Below is a set of records; restate each one word for word.
☆ ☆ ☆ ☆
As measured, CaSb2O6 (P-31m) has a volume of 13.27 Å³/atom (294 K, diffraction). CaSb2O6 (C2/m) was studied in optPBE-vdW, where its volume equals 14.5 Å^3/atom.
GaScInN₃ (Imm2) was studied in PET-OMat-S+D3(BJ) (machine-learned potential), where its lowest Γ-point phonon frequency excluding acoustic modes (imaginary reported as negative) equals -102.6 1/cm.
Within PET-OMat-S (machine-learned potential), LaWO4 (Cmmm) is found to have a K_0 of 155 GPa.
Experiment gives Zn3N2 (cubic, Ia-3) a density of 6.22 g/cm³ (298 K). Within DFT-r2SCAN, Zn3N2 (R-3c) is found to have a theoretical density of 6.618 g/cm3, a mean distance to the closest neighbouring atom of 2.012 Å, an a-axis length of 5.268 Å, a c of 14.04 Å and an average distance from the Zn site to its 4 nearest neighbors of 2.110 Å.
ZrSe (P6̄m2) (on the lattice of ZrTe) was studied in DFT-HSE06, where its calculated VBM–CBM gap equals 0.00 eV.
Hf₄AuZn (Cmmm) was studied in DFT-HSE06, where its E_form equals -0.32 eV atom⁻¹.
Within DFT-PBEsol, Cr2MoRh9 (P-3m1) is found to have a lowest Γ-point phonon frequency excluding acoustic modes (imaginary reported as negative) of 116.1 1/cm.
Within DFT (LDA), YHf₂B₆ (P6/mmm) is found to have a DOS near E_F (about ±0.2 eV) of 0.152 states/eV per atom.
Nb₂Se₃Te (P6̄m2) was studied in r²SCAN+rVV10, where its a-axis length equals 3.507 Å, its c equals 26.59 Å, its theoretical density equals 6.456 g/cm3 and its mean distance to the closest neighbouring atom equals 2.653 Å.
MgSnCl₆ (R3̄) was studied in DFT-r2SCAN, where its theoretical density equals 3.103 g/cm3, its mean distance to the closest neighbouring atom equals 2.468 Å, its a-axis length equals 6.228 Å, its c equals 17.00 Å and its average distance from the Mg site to its 6 nearest neighbors equals 2.527 Å.
Rb₂LiBi (Cmcm) (+2% biaxial strain in the (001) plane) was studied in PET-OMat-S (machine-learned potential) (remark: without LO-TO splitting), where its top zone-centre optical mode equals 387 1/cm.
Within PET-OMAD-S (machine-learned potential), Heusler TiCu₂Al (+2% biaxial strain in the (110) plane) (remark: without LO-TO splitting) is found to have a top zone-centre optical mode of 290 1/cm.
☆ ☆ ☆ ☆
— PROBLEM SOLUTION —
As measured, CaSb2O6 (P-31m) has a volume of 13.27 Å³/atom (294 K, diffraction). CaSb2O6 (C2/m) was studied in optPBE-vdW, where its volume equals 14.5 Å^3/atom.
GaScInN₃ (Imm2) was studied in PET-OMat-S+D3(BJ) (machine-learned potential), where its lowest Γ-point phonon frequency excluding acoustic modes (imaginary reported as negative) equals -102.6 1/cm.
Within PET-OMat-S (machine-learned potential), LaWO4 (Cmmm) is found to have a K_0 of 155 GPa.
Experiment gives Zn3N2 (cubic, Ia-3) a density of 6.22 g/cm³ (298 K). Within DFT-r2SCAN, Zn3N2 (R-3c) is found to have a theoretical density of 6.618 g/cm3, a mean distance to the closest neighbouring atom of 2.012 Å, an a-axis length of 5.268 Å, a c of 14.04 Å and an average distance from the Zn site to its 4 nearest neighbors of 2.110 Å.
ZrSe (P6̄m2) (on the lattice of ZrTe) was studied in DFT-HSE06, where its calculated VBM–CBM gap equals 0.00 eV.
Hf₄AuZn (Cmmm) was studied in DFT-HSE06, where its E_form equals -0.32 eV atom⁻¹.
Within DFT-PBEsol, Cr2MoRh9 (P-3m1) is found to have a lowest Γ-point phonon frequency excluding acoustic modes (imaginary reported as negative) of 116.1 1/cm.
Within DFT (LDA), YHf₂B₆ (P6/mmm) is found to have a DOS near E_F (about ±0.2 eV) of 0.152 states/eV per atom.
Nb₂Se₃Te (P6̄m2) was studied in r²SCAN+rVV10, where its a-axis length equals 3.507 Å, its c equals 26.59 Å, its theoretical density equals 6.456 g/cm3 and its mean distance to the closest neighbouring atom equals 2.653 Å.
MgSnCl₆ (R3̄) was studied in DFT-r2SCAN, where its theoretical density equals 3.103 g/cm3, its mean distance to the closest neighbouring atom equals 2.468 Å, its a-axis length equals 6.228 Å, its c equals 17.00 Å and its average distance from the Mg site to its 6 nearest neighbors equals 2.527 Å.
Rb₂LiBi (Cmcm) (+2% biaxial strain in the (001) plane) was studied in PET-OMat-S (machine-learned potential) (remark: without LO-TO splitting), where its top zone-centre optical mode equals 387 1/cm.
Within PET-OMAD-S (machine-learned potential), Heusler TiCu₂Al (+2% biaxial strain in the (110) plane) (remark: without LO-TO splitting) is found to have a top zone-centre optical mode of 290 1/cm.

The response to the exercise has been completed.